## Task statement
Answer from the PhantomJS thread:
(a) What import line does the later message supply?
(b) In place of BaseMiddleware, what does the later message say the JSMiddleware class can inherit from?
(c) Which driver call is suggested for handling the cookies that come back from PhantomJS?

## Passage shown
++++++

Re: PhantomJS Downloader Middleware

Joey Espinosa Thu, 14 May 2015 07:17:25 -0700

Sorry, if you want the import for that example I just sent (I often hate
when tutorials leave that out), here you go:


    from scrapy.http import HtmlResponse

Also, I realize that you don't need to subclass BaseMiddleware for your
middleware class. That's an artifact of my own boilerplate code, because I
usually have a base middleware class that contains common things I want all
middleware to have. You can just do this in the previous example (my bad):

    class JSMiddleware(object):

--
Respectfully,

Joey Espinosa
http://about.me/joelinux

On Thu, May 14, 2015 at 10:13 AM Joey Espinosa <[email protected]>
wrote:

> David,
>
> I've written middleware to intercept a JS-specific request before it is
> processed. I haven't used WaitFor.js, so I can't help you there, but I can
> help get you started with PhantomJS.
>
>     class JSMiddleware(BaseMiddleware):
>         def process_request(self, request, spider):
>             if request.meta.get('js'): # you probably want a conditional
> trigger
>                 driver = webdriver.PhantomJS()
>                 driver.get(request.url)
>                 body = driver.page_source
>                 return HtmlResponse(driver.current_url, body=body,
> encoding='utf-8', request=request)
>             return
>
> That's the simplest approach. You may want to end up adding options to the
> webdriver.PhantomJS() call, such as desired_capabilities including SSL
> processing options or a user agent string. You may also want to wrap the
> driver.get() call in a try/except block. Additionally, you should do
> something with the cookies that come back from PhantomJS using
> driver.get_cookies().
>
> Also, if you want every request to go through JS, then you can remove the
> request.meta['js'] conditional. Otherwise, you could insert that
> information for initial requests in a spider.make_requests_from_url
> override, or you could simply have a spider instance method like
> spider.run_js(request) where the spider can look at the request and
> determine whether it needs JS on it based on some criteria you come up with.
>
> There are a lot of options for you with PhantomJS, so it's really up to
> you, but this should be a decent starting point. I hope this answers your
> question.
>
> --
> Respectfully,
>
> Joey Espinosa
> http://about.me/joelinux
>
>
> On Thu, May 14, 2015 at 9:57 AM David Fishburn <[email protected]>
> wrote:
>
>> Thanks for the response José.

++++++

## The data
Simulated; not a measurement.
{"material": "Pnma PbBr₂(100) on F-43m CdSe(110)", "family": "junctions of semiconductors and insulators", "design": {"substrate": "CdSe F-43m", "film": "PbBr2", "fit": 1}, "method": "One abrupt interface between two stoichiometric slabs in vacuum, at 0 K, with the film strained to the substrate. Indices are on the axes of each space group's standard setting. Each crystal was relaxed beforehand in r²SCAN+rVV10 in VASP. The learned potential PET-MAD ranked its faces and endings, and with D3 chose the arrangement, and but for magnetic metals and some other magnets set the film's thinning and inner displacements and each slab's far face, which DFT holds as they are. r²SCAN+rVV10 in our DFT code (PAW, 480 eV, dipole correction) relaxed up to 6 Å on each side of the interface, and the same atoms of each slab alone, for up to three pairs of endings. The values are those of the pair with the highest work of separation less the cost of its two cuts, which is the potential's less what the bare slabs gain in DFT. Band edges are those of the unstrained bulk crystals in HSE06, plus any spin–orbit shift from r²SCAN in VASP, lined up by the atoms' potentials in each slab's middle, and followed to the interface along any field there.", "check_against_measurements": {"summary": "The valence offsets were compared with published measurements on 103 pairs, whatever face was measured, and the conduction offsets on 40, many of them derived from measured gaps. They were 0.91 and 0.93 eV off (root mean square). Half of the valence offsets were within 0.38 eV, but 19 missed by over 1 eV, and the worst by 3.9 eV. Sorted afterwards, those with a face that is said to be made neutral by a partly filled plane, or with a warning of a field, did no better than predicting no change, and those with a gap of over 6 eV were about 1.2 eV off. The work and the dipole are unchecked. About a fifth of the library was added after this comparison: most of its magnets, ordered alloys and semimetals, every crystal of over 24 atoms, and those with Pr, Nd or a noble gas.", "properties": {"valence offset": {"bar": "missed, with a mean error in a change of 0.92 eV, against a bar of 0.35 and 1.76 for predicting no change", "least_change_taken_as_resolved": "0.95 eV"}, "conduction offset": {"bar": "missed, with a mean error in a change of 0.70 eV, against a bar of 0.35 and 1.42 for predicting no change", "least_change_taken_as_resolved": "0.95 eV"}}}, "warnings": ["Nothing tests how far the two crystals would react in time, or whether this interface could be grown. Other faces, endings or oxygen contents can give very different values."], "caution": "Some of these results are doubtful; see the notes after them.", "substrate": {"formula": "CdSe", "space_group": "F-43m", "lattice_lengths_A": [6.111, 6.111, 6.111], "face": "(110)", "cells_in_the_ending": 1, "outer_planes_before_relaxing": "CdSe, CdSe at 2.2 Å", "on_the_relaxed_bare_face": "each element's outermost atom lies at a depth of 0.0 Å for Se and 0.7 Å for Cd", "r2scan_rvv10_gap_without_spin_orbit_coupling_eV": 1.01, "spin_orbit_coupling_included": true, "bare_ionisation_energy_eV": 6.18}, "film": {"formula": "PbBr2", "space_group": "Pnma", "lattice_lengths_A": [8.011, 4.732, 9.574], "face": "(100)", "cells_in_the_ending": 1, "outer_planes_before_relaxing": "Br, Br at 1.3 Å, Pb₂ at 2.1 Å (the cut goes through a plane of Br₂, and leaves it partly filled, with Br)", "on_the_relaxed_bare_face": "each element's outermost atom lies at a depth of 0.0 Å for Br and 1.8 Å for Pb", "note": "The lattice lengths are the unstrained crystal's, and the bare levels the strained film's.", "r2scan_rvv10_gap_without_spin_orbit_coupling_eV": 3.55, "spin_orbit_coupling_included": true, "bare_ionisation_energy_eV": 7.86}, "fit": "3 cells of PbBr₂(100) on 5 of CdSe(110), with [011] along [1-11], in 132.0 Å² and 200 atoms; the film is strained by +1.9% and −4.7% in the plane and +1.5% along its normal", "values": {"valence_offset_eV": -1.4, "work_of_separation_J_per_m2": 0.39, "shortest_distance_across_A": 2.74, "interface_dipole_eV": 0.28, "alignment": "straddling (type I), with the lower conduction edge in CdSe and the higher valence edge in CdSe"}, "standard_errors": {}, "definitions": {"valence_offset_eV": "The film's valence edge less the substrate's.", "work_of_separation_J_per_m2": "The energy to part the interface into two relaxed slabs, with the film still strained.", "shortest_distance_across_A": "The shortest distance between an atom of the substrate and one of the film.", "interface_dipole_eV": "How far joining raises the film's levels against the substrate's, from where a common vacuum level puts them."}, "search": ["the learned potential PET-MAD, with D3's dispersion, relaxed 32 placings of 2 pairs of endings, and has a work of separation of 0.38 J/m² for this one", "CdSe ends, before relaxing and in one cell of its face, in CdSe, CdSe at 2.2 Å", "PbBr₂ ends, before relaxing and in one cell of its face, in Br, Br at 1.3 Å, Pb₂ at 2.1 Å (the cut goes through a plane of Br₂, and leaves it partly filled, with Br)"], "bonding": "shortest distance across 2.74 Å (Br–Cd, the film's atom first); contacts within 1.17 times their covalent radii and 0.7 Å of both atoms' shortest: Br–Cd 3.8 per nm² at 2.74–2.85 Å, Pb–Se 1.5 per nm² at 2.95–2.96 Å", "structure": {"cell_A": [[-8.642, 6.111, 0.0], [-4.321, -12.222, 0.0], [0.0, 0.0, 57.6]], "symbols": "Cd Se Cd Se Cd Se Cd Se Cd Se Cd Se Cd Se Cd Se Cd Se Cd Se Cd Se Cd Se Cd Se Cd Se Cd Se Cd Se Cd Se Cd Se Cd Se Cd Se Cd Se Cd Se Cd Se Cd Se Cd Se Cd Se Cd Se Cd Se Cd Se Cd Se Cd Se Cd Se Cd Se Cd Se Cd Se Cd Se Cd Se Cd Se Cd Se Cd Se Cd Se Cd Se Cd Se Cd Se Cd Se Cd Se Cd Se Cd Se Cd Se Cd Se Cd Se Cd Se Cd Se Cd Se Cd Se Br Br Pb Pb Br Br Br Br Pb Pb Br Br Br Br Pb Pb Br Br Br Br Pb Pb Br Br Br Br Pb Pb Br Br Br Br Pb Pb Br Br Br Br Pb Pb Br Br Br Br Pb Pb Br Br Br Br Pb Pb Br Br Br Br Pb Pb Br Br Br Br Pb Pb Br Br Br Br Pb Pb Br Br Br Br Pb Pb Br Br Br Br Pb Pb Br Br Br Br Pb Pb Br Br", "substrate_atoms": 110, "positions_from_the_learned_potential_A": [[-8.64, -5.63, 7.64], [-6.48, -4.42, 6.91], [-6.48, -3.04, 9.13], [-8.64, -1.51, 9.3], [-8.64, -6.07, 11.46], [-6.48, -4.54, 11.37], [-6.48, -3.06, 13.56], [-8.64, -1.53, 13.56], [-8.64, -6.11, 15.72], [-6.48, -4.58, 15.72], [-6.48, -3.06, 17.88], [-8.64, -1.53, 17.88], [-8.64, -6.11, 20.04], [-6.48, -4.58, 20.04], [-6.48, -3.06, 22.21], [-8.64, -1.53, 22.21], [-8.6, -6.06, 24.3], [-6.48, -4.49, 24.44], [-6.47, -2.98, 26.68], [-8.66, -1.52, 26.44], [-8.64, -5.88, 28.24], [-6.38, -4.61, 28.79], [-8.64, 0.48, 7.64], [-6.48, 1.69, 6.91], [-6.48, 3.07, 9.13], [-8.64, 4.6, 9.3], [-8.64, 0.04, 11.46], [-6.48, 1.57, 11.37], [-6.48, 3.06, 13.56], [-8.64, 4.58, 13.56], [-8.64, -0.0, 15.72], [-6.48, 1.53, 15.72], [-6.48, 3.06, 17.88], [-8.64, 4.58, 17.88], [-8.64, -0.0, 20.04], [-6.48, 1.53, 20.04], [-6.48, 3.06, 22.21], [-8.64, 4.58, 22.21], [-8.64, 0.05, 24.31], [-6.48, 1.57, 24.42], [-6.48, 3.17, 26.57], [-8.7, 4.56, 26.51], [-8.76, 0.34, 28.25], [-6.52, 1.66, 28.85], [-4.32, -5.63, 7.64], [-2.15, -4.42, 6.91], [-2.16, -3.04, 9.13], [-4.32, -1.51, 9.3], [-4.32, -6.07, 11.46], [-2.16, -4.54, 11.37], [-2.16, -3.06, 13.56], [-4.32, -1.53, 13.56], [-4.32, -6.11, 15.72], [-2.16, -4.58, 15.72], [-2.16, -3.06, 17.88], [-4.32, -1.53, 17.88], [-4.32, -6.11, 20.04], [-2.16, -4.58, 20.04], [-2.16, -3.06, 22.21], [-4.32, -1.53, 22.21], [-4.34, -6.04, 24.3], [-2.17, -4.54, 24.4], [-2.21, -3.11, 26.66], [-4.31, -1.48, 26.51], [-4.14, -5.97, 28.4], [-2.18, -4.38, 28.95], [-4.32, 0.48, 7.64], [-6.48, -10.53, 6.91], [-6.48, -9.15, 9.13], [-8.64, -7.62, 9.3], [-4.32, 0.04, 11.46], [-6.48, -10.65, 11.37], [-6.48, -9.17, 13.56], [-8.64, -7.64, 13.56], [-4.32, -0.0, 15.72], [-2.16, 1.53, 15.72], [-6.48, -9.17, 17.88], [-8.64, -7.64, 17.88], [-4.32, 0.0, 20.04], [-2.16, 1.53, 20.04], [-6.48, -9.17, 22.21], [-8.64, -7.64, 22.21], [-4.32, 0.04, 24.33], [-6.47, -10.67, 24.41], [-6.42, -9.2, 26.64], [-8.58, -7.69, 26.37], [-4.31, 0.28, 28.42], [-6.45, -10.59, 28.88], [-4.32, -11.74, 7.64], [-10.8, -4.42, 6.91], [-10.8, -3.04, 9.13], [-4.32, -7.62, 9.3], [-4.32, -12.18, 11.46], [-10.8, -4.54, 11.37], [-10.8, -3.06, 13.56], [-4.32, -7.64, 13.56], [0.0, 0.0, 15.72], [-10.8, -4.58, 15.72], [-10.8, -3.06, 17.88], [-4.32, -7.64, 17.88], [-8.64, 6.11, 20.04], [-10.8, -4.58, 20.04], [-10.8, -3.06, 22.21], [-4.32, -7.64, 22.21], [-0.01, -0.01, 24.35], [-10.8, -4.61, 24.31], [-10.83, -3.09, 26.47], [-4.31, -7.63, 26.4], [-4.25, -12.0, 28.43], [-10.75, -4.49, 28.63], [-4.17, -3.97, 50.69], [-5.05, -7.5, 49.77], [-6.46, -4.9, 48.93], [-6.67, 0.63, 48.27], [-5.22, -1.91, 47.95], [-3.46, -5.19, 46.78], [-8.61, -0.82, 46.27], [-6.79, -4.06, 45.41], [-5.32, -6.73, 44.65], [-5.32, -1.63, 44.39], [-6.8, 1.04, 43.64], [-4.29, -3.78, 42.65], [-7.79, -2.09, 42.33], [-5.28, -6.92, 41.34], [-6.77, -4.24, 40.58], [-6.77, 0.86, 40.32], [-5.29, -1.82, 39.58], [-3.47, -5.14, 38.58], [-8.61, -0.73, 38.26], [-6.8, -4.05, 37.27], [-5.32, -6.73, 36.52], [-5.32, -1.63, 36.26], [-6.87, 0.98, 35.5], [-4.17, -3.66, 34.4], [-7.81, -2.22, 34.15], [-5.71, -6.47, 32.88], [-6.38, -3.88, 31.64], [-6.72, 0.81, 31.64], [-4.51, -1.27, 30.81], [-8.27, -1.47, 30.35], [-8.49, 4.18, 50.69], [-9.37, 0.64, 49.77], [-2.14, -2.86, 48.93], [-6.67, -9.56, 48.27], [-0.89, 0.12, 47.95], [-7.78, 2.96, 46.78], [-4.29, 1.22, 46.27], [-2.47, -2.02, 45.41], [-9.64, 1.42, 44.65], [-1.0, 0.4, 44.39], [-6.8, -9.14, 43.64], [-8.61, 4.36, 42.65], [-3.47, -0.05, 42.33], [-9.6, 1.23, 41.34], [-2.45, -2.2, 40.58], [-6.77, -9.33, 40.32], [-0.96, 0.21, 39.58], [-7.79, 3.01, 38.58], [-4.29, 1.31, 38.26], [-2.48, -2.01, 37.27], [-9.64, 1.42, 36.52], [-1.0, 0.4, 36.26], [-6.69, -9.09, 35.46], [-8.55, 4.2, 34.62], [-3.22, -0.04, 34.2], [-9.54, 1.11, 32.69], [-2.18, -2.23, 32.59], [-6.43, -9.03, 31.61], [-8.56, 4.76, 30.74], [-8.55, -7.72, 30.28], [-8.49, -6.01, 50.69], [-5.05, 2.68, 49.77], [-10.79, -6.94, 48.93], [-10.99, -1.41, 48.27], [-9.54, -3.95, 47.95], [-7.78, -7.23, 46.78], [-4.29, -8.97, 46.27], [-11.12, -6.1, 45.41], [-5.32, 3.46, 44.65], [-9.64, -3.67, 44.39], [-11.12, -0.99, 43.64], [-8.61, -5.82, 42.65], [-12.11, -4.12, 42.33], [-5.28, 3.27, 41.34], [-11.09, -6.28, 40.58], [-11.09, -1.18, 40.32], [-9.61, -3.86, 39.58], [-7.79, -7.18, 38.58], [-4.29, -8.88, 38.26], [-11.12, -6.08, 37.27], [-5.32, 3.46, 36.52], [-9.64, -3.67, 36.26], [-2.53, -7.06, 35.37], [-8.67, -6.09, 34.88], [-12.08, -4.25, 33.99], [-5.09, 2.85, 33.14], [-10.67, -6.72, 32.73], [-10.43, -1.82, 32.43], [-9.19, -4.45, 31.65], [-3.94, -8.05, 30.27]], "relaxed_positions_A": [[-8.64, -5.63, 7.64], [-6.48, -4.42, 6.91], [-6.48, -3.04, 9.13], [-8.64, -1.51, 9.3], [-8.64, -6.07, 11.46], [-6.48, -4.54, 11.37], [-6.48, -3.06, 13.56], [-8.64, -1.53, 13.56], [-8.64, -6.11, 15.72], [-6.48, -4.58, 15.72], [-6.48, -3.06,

++++++

## Task output
(a) from scrapy.http import HtmlResponse
(b) object, as in class JSMiddleware(object):
(c) driver.get_cookies()